• Exercise description:
Identify all lines of the data containing the string "supercell" and copy them.

• Listed records:
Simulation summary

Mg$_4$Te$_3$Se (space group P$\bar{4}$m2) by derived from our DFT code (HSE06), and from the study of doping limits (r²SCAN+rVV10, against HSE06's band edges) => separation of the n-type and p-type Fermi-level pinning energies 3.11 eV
--
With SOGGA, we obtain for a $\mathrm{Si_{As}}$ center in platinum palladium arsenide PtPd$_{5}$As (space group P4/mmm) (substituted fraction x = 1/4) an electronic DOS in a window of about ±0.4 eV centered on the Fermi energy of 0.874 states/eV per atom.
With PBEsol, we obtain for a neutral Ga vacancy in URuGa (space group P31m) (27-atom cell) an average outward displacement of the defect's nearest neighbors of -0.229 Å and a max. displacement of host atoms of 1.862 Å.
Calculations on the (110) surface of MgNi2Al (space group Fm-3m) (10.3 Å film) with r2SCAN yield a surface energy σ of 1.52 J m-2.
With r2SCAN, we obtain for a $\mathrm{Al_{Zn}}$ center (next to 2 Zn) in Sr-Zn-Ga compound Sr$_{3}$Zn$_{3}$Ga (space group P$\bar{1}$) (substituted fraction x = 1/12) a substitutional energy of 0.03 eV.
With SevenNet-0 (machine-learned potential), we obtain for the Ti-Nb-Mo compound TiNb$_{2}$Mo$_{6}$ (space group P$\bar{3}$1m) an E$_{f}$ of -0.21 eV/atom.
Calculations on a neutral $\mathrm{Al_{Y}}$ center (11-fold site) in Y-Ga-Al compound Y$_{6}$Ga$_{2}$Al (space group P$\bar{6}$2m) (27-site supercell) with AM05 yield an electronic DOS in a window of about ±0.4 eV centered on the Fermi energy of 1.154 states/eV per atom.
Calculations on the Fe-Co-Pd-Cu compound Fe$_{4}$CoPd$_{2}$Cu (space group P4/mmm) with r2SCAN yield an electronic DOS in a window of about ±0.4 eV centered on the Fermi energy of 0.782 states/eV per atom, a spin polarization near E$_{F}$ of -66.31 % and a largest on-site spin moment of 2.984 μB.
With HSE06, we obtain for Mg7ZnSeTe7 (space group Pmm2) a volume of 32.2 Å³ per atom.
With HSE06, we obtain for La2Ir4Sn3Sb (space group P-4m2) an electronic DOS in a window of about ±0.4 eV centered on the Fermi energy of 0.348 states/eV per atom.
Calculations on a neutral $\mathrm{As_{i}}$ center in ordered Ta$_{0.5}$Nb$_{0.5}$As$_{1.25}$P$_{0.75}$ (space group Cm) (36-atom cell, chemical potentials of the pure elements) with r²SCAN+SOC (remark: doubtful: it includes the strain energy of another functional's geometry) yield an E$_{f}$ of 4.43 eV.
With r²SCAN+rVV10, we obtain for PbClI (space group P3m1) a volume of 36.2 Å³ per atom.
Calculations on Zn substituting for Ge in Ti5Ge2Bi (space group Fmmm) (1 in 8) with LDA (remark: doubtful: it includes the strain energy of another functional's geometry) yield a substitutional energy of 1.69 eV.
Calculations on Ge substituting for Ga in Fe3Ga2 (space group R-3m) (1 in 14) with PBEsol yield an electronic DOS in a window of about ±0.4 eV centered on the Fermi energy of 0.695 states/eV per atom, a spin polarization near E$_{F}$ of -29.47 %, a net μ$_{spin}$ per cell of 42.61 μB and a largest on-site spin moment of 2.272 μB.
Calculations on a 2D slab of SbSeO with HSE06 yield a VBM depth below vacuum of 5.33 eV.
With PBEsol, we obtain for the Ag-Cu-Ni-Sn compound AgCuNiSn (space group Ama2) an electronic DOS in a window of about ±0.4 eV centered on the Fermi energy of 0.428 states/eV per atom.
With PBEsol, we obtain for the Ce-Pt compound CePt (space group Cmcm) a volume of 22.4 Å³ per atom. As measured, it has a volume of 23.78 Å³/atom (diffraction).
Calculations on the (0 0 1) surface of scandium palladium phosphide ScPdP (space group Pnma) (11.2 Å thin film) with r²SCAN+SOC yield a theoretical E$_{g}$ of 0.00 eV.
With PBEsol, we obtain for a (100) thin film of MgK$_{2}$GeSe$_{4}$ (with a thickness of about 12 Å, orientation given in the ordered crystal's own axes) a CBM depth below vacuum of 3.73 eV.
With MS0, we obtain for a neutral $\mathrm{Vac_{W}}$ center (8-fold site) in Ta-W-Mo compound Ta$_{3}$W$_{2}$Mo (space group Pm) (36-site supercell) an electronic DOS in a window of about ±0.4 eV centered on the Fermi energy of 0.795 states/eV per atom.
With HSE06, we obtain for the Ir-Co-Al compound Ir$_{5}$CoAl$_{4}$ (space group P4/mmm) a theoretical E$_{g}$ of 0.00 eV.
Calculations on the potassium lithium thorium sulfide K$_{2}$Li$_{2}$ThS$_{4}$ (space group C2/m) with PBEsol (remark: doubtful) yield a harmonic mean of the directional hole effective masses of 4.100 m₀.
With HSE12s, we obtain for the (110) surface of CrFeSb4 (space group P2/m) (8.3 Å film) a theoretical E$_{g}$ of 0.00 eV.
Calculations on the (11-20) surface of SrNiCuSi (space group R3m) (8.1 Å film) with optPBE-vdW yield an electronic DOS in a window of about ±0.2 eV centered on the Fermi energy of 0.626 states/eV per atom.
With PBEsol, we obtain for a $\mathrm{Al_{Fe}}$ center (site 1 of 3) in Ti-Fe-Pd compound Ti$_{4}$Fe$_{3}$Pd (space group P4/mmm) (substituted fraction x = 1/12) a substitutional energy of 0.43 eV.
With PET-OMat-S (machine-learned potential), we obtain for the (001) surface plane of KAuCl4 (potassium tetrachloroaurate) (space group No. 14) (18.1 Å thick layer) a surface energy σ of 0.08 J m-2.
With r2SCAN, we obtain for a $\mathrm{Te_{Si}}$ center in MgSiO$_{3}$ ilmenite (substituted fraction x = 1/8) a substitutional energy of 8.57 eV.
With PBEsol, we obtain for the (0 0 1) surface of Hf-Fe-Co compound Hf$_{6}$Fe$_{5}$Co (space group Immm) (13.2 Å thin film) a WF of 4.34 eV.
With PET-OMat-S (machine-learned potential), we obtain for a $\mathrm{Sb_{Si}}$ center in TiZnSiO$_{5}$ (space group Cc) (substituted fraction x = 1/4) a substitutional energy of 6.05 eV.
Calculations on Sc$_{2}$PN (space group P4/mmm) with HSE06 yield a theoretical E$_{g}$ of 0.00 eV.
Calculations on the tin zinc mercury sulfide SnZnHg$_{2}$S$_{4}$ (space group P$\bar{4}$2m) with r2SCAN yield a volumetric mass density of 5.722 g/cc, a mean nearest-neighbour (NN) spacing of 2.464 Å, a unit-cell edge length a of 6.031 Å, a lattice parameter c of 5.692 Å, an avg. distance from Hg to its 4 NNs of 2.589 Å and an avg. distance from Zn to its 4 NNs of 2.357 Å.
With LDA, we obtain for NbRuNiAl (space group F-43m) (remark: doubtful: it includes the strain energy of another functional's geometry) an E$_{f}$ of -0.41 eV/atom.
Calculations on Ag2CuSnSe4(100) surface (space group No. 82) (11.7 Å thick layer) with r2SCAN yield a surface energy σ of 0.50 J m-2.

• Task result:
Calculations on a neutral $\mathrm{Al_{Y}}$ center (11-fold site) in Y-Ga-Al compound Y$_{6}$Ga$_{2}$Al (space group P$\bar{6}$2m) (27-site supercell) with AM05 yield an electronic DOS in a window of about ±0.4 eV centered on the Fermi energy of 1.154 states/eV per atom.
With MS0, we obtain for a neutral $\mathrm{Vac_{W}}$ center (8-fold site) in Ta-W-Mo compound Ta$_{3}$W$_{2}$Mo (space group Pm) (36-site supercell) an electronic DOS in a window of about ±0.4 eV centered on the Fermi energy of 0.795 states/eV per atom.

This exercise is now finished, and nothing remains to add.